04. Generate a detailed drawing
My art process always involves developing an initial sketch, which will be loose, enabling me to develop the composition as I see fit without any limitations. I organise the primary elements, and this gives an impulse, a movement, to the scene. I use pencils ranging from 3H to H.
05. Establish an atmosphere
I create an atmosphere using a graphite wash. This stage has two functions: it helps to get me into the topic, and it defines the lighter areas of the illustration. I prefer to retain the white of the paper in my art, in a similar manner to painting with watercolours, and so I use a special type of watercolour graphite.
06. Get into the subject
I always start the detailing stage by tackling my main subject first, which I shape slowly. I want Falkor to evolve throughout the painting process; I have the idea that he’s living as I paint, growing stronger with each step. I work with pencils, graphite wash and some white gouache, which gives the graphite a light blue tone.

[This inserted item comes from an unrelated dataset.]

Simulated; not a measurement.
{"formula": "In3O4F", "space_group": "Cc", "property": "electric field gradients and quadrupole couplings", "method": {"name": "r²SCAN", "program": "dft", "known_error": "In our tests on 74 crystals, 83 quadrupole couplings of various elements lay typically 10% from the measured ones, and within 25% four times in five, though small ones can be far off."}, "notes": ["The gradients are for atoms at rest. Vzz is the tensor's principal value of largest size. A coupling is the size of eQVzz/h, for the isotope's tabulated quadrupole moment Q (Stone, IAEA, INDC(NDS)-0833, 2021). A site's number counts its element's sites in the structure's order.", "Spin–orbit coupling is left out, which can move the gradients at and beside In. In our tests it moved some heavy elements' by next to nothing, and Bi's in Bi₂Se₃ by over half.", "The remaining notes are on the crystal's structure and ground state.", "The gap of an oxide of Zn, Cd, In or tetravalent Sn in r²SCAN is often half the real one."], "caution": "Some of these results are doubtful; see the notes after them.", "structure": {"cell": {"a": 11.121, "b": 5.526, "c": 7.474, "beta": 110.4}, "sites": [["In", "4a", 0, 0.004, 0], ["In", "4a", 0.1108, 0.4925, 0.2129], ["In", "4a", 0.3568, 0.0183, 0.2698], ["O", "4a", 0.0608, 0.3426, 0.4391], ["O", "4a", 0.1789, 0.1661, 0.1466], ["O", "4a", 0.4058, 0.1678, 0.5511], ["O", "4a", 0.4883, 0.3032, 0.2424], ["F", "4a", 0.298, 0.3435, 0.8416]], "relaxed_in": "r²SCAN", "starting_structure": "a calculated one from the Alexandria database"}, "values": {"sites": {"In1": {"Vzz_1e21_V_per_m2": 6.74, "asymmetry": 0.97, "Vzz_axis": "at 17° to its shortest bond (to O)", "isotope": "115In", "quadrupole_coupling_size_MHz": 126, "highest_NQR_line_MHz": 19.3}, "In2": {"Vzz_1e21_V_per_m2": 14.2, "asymmetry": 0.22, "Vzz_axis": "towards a neighbouring F", "isotope": "115In", "quadrupole_coupling_size_MHz": 265, "highest_NQR_line_MHz": 44.0}, "In3": {"Vzz_1e21_V_per_m2": 12.0, "asymmetry": 0.24, "Vzz_axis": "towards a neighbouring F", "isotope": "115In", "quadrupole_coupling_size_MHz": 225, "highest_NQR_line_MHz": 37.2}, "O1": {"Vzz_1e21_V_per_m2": -4.78, "asymmetry": 0.56, "isotope": "17O", "quadrupole_coupling_size_MHz": 2.96, "highest_NQR_line_MHz": 0.841}, "O2": {"Vzz_1e21_V_per_m2": -8.72, "asymmetry": 0.52, "isotope": "17O", "quadrupole_coupling_size_MHz": 5.4, "highest_NQR_line_MHz": 1.55}, "O3": {"Vzz_1e21_V_per_m2": -5.39, "asymmetry": 0.69, "isotope": "17O", "quadrupole_coupling_size_MHz": 3.34, "highest_NQR_line_MHz": 0.93}, "O4": {"Vzz_1e21_V_per_m2": -4.06, "asymmetry": 0.27, "isotope": "17O", "quadrupole_coupling_size_MHz": 2.51, "highest_NQR_line_MHz": 0.743}, "F": {"Vzz_1e21_V_per_m2": -7.99, "asymmetry": 0.67}}}, "ground_state": {"method": "r²SCAN", "program": "dft", "energy_above_hull_meV_per_atom": 84, "magnetic_order": "none"}, "notes_on_the_results": {"notes": ["By Löwdin's projections, In1's p orbital along the axis of Vzz holds 0.35 electrons, and the two across it 0.38 each on average; In2's p orbital along the axis of Vzz holds 0.33 electrons, and the two across it 0.38 each on average; In3's p orbital along the axis of Vzz holds 0.34 electrons, and the two across it 0.39 each on average. These counts move charge from anions to cations, so they compare only between sites with like neighbours, and to about 0.03 electron. In our tests an imbalance of under 0.2 electron followed the gradient poorly.", "Where the asymmetry is near 1, Vzz's sign and axis say little."]}, "run_times": {"this_property": ["r²SCAN single point with electric field gradients (16 atoms, 200 k-points): 13 s on 16 vCPUs (AMD EPYC).", "r²SCAN single point (16 atoms, 200 k-points): 15 s on 16 vCPUs (AMD EPYC).", "Together these used 7.5 vCPU-minutes."]}}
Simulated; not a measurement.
{"formula": "Rb2TcCl5F", "space_group": "I4mm", "property": "electric field gradients and quadrupole couplings", "method": {"name": "r²SCAN+rVV10", "program": "dft", "known_error": "In our tests on 74 crystals, none a known magnet or with a U, 83 quadrupole couplings lay typically 10% from the measured ones, but small ones can be far off, and in four salts with nearly degenerate d orbitals Fe's Mössbauer splittings were mostly 1.6 to 3 times too large."}, "notes": ["The gradients are for atoms at rest. Vzz is the tensor's principal value of largest size. A coupling is the size of eQVzz/h, for the isotope's tabulated quadrupole moment Q (Stone, IAEA, INDC(NDS)-0833, 2021). A site's number counts its element's sites in the structure's order.", "The gradients are those of the magnetic state, whose order, uneven filling of the orbitals or slight distortion can give a site a gradient or an asymmetry that the structure's symmetry forbids. Where it makes a site's atoms differ, the largest is given. An NQR line leaves out the hyperfine field of that order, which would split it.", "The remaining notes are on the crystal's structure and ground state.", "Without a U, the gap in r²SCAN+rVV10 of a compound with moments on an open d shell can be several times too narrow.", "r²SCAN+rVV10 can choose the wrong magnetic order, or give one to a crystal that really has none."], "values": {"sites": {"Rb": {"Vzz_1e21_V_per_m2": 1.43, "asymmetry": 0.03, "isotope": "87Rb", "quadrupole_coupling_size_MHz": 4.62, "highest_NQR_line_MHz": 2.31}, "Tc": {"Vzz_1e21_V_per_m2": -4.6, "asymmetry": 0.0, "isotope": "99Tc", "quadrupole_coupling_size_MHz": 14.4, "highest_NQR_line_MHz": 2.39}, "Cl1": {"Vzz_1e21_V_per_m2": 13.0, "asymmetry": 0.0, "Vzz_axis": "along c (towards a neighbouring Tc)", "isotope": "35Cl", "quadrupole_coupling_size_MHz": 25.7, "highest_NQR_line_MHz": 12.9}, "Cl2": {"Vzz_1e21_V_per_m2": 13.8, "asymmetry": 0.0, "Vzz_axis": "at right angles to c (towards a neighbouring Tc)", "isotope": "35Cl", "quadrupole_coupling_size_MHz": 27.2, "highest_NQR_line_MHz": 13.6}, "F": {"Vzz_1e21_V_per_m2": 10.8, "asymmetry": 0.0}}}, "structure": {"cell": {"a": 6.923, "c": 9.687}, "sites": [["Rb", "4b", 0, 0.5, 0], ["Tc", "2a", 0, 0, 0.2499], ["Cl", "2a", 0, 0, 0.0073], ["Cl", "8c", 0.2413, 0.2413, 0.2511], ["F", "2a", 0, 0, 0.4499]], "relaxed_in": "r²SCAN+rVV10", "starting_structure": "a calculated one from the Alexandria database"}, "ground_state": {"method": "r²SCAN+rVV10", "program": "dft", "energy_above_hull_meV_per_atom": 26, "magnetic_order": "antiferromagnetic"}, "notes_on_the_results": {"notes": ["By Löwdin's projections, Cl1's p orbital along the axis of Vzz holds 1.67 electrons, and the two across it 1.92 each on average; Cl2's p orbital along the axis of Vzz holds 1.66 electrons, and the two across it 1.92 each on average. These counts move charge from anions to cations, so they compare only between sites with like neighbours, and to about 0.03 electron. In our tests such counts followed large changes of a gradient, but not always those of about 10%."]}, "run_times": {"this_property": ["r²SCAN+rVV10 single point with electric field gradients (18 atoms, 96 k-points, spin-polarised): 49 s on 16 vCPUs (Intel Xeon).", "r²SCAN+rVV10 single point (18 atoms, 96 k-points, spin-polarised): 80 s on 16 vCPUs (Intel Xeon).", "Together these used 34 vCPU-minutes."]}}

07. Develop the second background
Based on the appearance of Falkor, I work out the shades of grey I’ll need to create the different background planes in my image. I decide that I need a second dark background to bring out Falkor. It also gives me a larger palette of nuances to help develop the final background. I work on this with my graphite wash.

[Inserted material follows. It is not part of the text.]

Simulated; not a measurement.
{"formula": "Ti3InC", "space_group": "Pm-3m", "property": "phonon-limited electrical resistivity", "method": {"name": "Harmonic phonons and their coupling to the electrons by linear response in r²SCAN, without spin–orbit coupling, and then the Boltzmann equation, whose result our own script scales to the converged plasma energy", "program": "dft", "known_error": "In our tests it gave 0.35 to 1.6 times the measured resistivities of 37 compounds, and typically 0.85 times."}, "notes": ["The mesh of phonons stands for a supercell 13 Å wide. The electrons' smearing of 0.4 eV, with which the phonons were calculated, can hide a weak charge-density wave. For the sums over the Fermi surface, the phonons and their coupling were interpolated onto a much denser mesh.", "The wire is a square one along an edge of the cubic cell, whose walls scatter every electron diffusely. Wires in other directions may differ: in our two tests on cubic metals, they gave up to 7% more in NiAl, and about twice as much in ReO₃.", "Spin fluctuations are left out, and if they are strong here they would add to the resistivity.", "In our tests on 20 superconductors, λ in r²SCAN was typically 1.5 times the value inferred from experiment."], "caution": "Some of these results are doubtful; see the notes after them.", "structure": {"cell": {"a": 4.232}, "sites": [["Ti", "3c", 0, 0.5, 0.5], ["In", "1a", 0, 0, 0], ["C", "1b", 0.5, 0.5, 0.5]], "relaxed_in": "r²SCAN", "starting_structure": "a calculated one from the Materials Project"}, "values": {"resistivity_300K_microohm_cm": 43, "resistivity_rise_300K_percent_per_K": 0.39, "resistivity_77K_microohm_cm": 5.2, "resistivity_of_8nm_wire_along_best_of_three_axes_300K_microohm_cm": 66, "current_weighted_mean_free_path_300K_nm": 4.0, "drude_lifetime_300K_fs": 14, "electronic_thermal_conductivity_by_wiedemann_franz_300K_W_per_m_K": 17, "plasma_energy_eV": 2.9, "root_mean_square_fermi_speed_1e6_m_per_s": 0.28, "states_of_both_spins_at_fermi_level_per_eV_per_atom": 0.62, "electron_phonon_coupling_lambda": 0.29, "transport_electron_phonon_coupling": 0.33, "phonon_energy_below_which_half_of_the_transport_coupling_lies_meV": 24, "phonon_energy_below_which_half_of_the_resistivity_at_77K_lies_meV": 14}, "ground_state": {"method": "r²SCAN", "program": "dft", "energy_above_hull_meV_per_atom": 0, "magnetic_order": "none"}, "notes_on_the_results": {"notes": ["In μΩ cm, the resistivity is 1207 times the transport coupling, λ_tr, over the square of the plasma energy in eV, times 0.91 for how fully 300 K excites the phonons, and times 0.99 for the rest: the current favours the states that scatter least, and the bands change within kT of the Fermi level. The rise with temperature and the value at 77 K are by Ziman's formula, which at 77 K lay 10 to 80% above the full Boltzmann equation in our tests.", "The mean free path isn't scaled to the converged plasma energy, and its convergence with the mesh for the Fermi surface wasn't checked. With an eighth of the points on the mesh for the Fermi surface, the resistivity comes out 2% lower, and the wire's differs by 1%. The full mesh's density of states is within 3% of the converged one. The phonons' own mesh wasn't refined. The phonons were calculated directly at none of the wavevectors that would double the primitive cell, so an instability there could be missed."]}, "run_times": {"this_property": ["r²SCAN single point, 2 runs (5 atoms): 4 s (128 k-points) and 6 s (1,372 k-points) on 4 vCPUs (AMD EPYC).", "r²SCAN relaxation (5 atoms, 500 k-points, 3 steps): 7 s on 4 vCPUs (AMD EPYC).", "r²SCAN DFPT electron–phonon coupling with its ground state, Boltzmann resistivity and Eliashberg equations (5 atoms, 9×9×9 k-mesh, 3×3×3 q-mesh, 24×24×24 fine k- and q-mesh): 13 min on 16 vCPUs (AMD EPYC).", "Together these used 3.4 vCPU-hours."]}}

08. Add the third background
I move on through the planes in my image. The final one is a little odd because it shows the Ivory Tower. I have to create the illusion of a massive construction that’s far off in the distance. I use several dry pencils, ranging from 5H to 2H, and a graphite wash.
09. Create light
For this step I use oxidised silver leaf, which has a beautiful water-green tone. I use it to give the illusion of reverse lightning. I define two little green moons, which helps me to add depth. These simple geometric shapes enhance my composition.

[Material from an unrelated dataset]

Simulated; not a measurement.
{"formula": "CaC2S2O6F6", "space_group": "R-3", "property": "refractive index and optical absorption", "method": {"name": "r²SCAN+rVV10 by independent particles, moved to HSE06's gap, without excitons, local fields, phonons or spin–orbit coupling", "program": "dft", "known_error": "In our tests on 54 crystals with direct gaps over 1.2 eV, it missed the refractive index measured below the gap by 3% on average, while Abbe numbers were about a quarter too high, and absorption near the edge was often only half the measured."}, "notes": ["Local fields would lower the index and the absorption most for light polarised perpendicular to its layers. In our tests on four layered semiconductors, that index less the one within the layers was 0.2 to 0.6 too high, so a large birefringence may be half the real one, and a small one many times too small or of the wrong sign.", "The onsets share the error of HSE06's gap. In our tests on 19 crystals other than halides to which it gave over 6 eV, HSE06 missed the measured gap, mostly an edge of absorption, by 0.65 eV on average, and was usually too narrow.", "The remaining notes are on the crystal's structure and ground state.", "The gap in r²SCAN+rVV10 is typically 20 to 30% too narrow, by our tests."], "structure": {"cell": {"a": 5.236, "c": 31.18}, "sites": [["Ca", "3a", 0, 0, 0], ["C", "6c", 0, 0, 0.2182], ["S", "6c", 0, 0, 0.2773], ["O", "18f", 0.0536, 0.4098, 0.3778], ["F", "18f", 0.0325, 0.254, 0.204]], "relaxed_in": "r²SCAN+rVV10", "starting_structure": "a calculated one from the Materials Cloud three-dimensional crystals database, as copied in the data set Massive Atomic Diversity"}, "values": {"refractive_index_at_long_wavelengths": 1.47, "electronic_permittivity": 2.16, "refractive_index_at_589_nm": 1.48, "refractive_index_at_589_nm_by_polarisation": {"across c": 1.49, "along c": 1.45}, "birefringence_at_long_wavelengths": 0.041, "birefringence_at_589_nm": 0.041, "abbe_number": 82, "onset_of_direct_absorption_at_1_per_μm_eV": 9.16, "onset_above_band_gap_eV": 0.6, "onset_of_direct_absorption_at_10_per_μm_eV": 9.33, "direct_absorption_at_589_nm_per_μm": 0, "efficiency_of_an_ideal_solar_cell_0.5_μm_thick_by_direct_absorption_percent": 0.0}, "ground_state": {"method": "r²SCAN+rVV10", "program": "dft", "energy_above_hull_meV_per_atom": 152, "magnetic_order": "none"}, "notes_on_the_results": {"notes": ["Every transition is moved up by 1.23 eV, which makes the least direct gap 8.72 eV, as in HSE06. The band gap in HSE06 is 8.56 eV, and without phonons nothing is absorbed between the two.", "The transition across r²SCAN+rVV10's least direct gap, at Γ, is weak: its Kane energy 2|p|²/m is 0.07 eV, as a mean over polarisations (0.00 across c and 0.21 along c). The first transition at that point whose mean Kane energy is 1 eV or more lies 0.85 eV higher.", "Direct absorption that is under 1 per μm, but can still matter in a thick piece, begins at the least direct gap of 8.72 eV.", "Some polarisation reaches 1 per μm at 9.03 eV, and at 9.19 eV all of them do, a spread of 0.16 eV. By axis, it is first reached at 9.19 eV across c and 9.03 eV along c.", "Up to 16 eV, the mean ε₂, smoothed, has peaks of 3.4 at 11.1 eV, 1.6 at 12.8 eV and 2.0 at 14.9 eV."]}, "run_times": {"this_property": ["HSE06 single point with band energies (17 atoms, 25 k-points, bands at 1 k-point): 9 s on 16 vCPUs (AMD EPYC).", "r²SCAN+rVV10 single point with independent-particle optics, 2 runs (17 atoms, 81 k-points): 23 s (1 k-point for the optics, 45 empty bands) and 3.3 min (65 empty bands) on 4 vCPUs (AMD EPYC).", "Together these used 17 vCPU-minutes."]}}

10. Prepare the ornamentation
I draw in the details of the ornamental figures that surround my central medallion. I’m keen to accompany the movement to create a style on its own that also matches the main subject. I like my illustrations to suit the spirit of the Golden Age of Illustration.
11. Apply gilding and glue
Now that my Arabesque decorative motifs are in place, I apply gold mixtion to one bit of the pattern at a time. There are many different kind of mixtion available, with various drying times. I mostly use the illumination mixtion manufactured by Kölner. I also use the three- and 24-hour mixtions, depending on the pattern I’m working up.
12. Apply the gold leaf
When the mixtion is finally ready to receive the gold leaf, I cut it meticulously and apply it with a brush. The gold leaf is fragile, and needs to be handled with care. I use a filbert sable brush to place the gold leaf on to the glue. This brush also enables me to remove any excess gold leaf.
13. Make precision cuts
Using a scalpel, I define the gold leaf’s outlines. This stage is all about removing the last bits of excess gold leaf and refining the contours of the motif. I use a range of different sized scalpel blades, depending on where I am in the creative process. A good, sharp tool is needed, especially on this step where precision and a light touch is all you can rely on.
14. Enhance the medallion
Very slowly, I gild my pattern, going around my medallion. I maintain a balance in the final pattern by rubbing some parts with an agate, which creates gradations within the gold. I gild some parts of my image early in the process, so that I’m able to create these gradations. Indeed, using the graphite wash obscures my first gilding efforts.
15. Adjust contrast
In this final step, I rely on my gilding work to adjust any visual nuances in the piece. Some parts of my image need to be darkened, while others should be enhanced. In this case, I decide I have to bring out more of Falkor. So I apply white gouache to him using an airbrush. Because the light from the gold leaf is so strong, it needs to be balanced by other areas in the image. Then I step back from the artwork and call my take on The Neverending Story finished.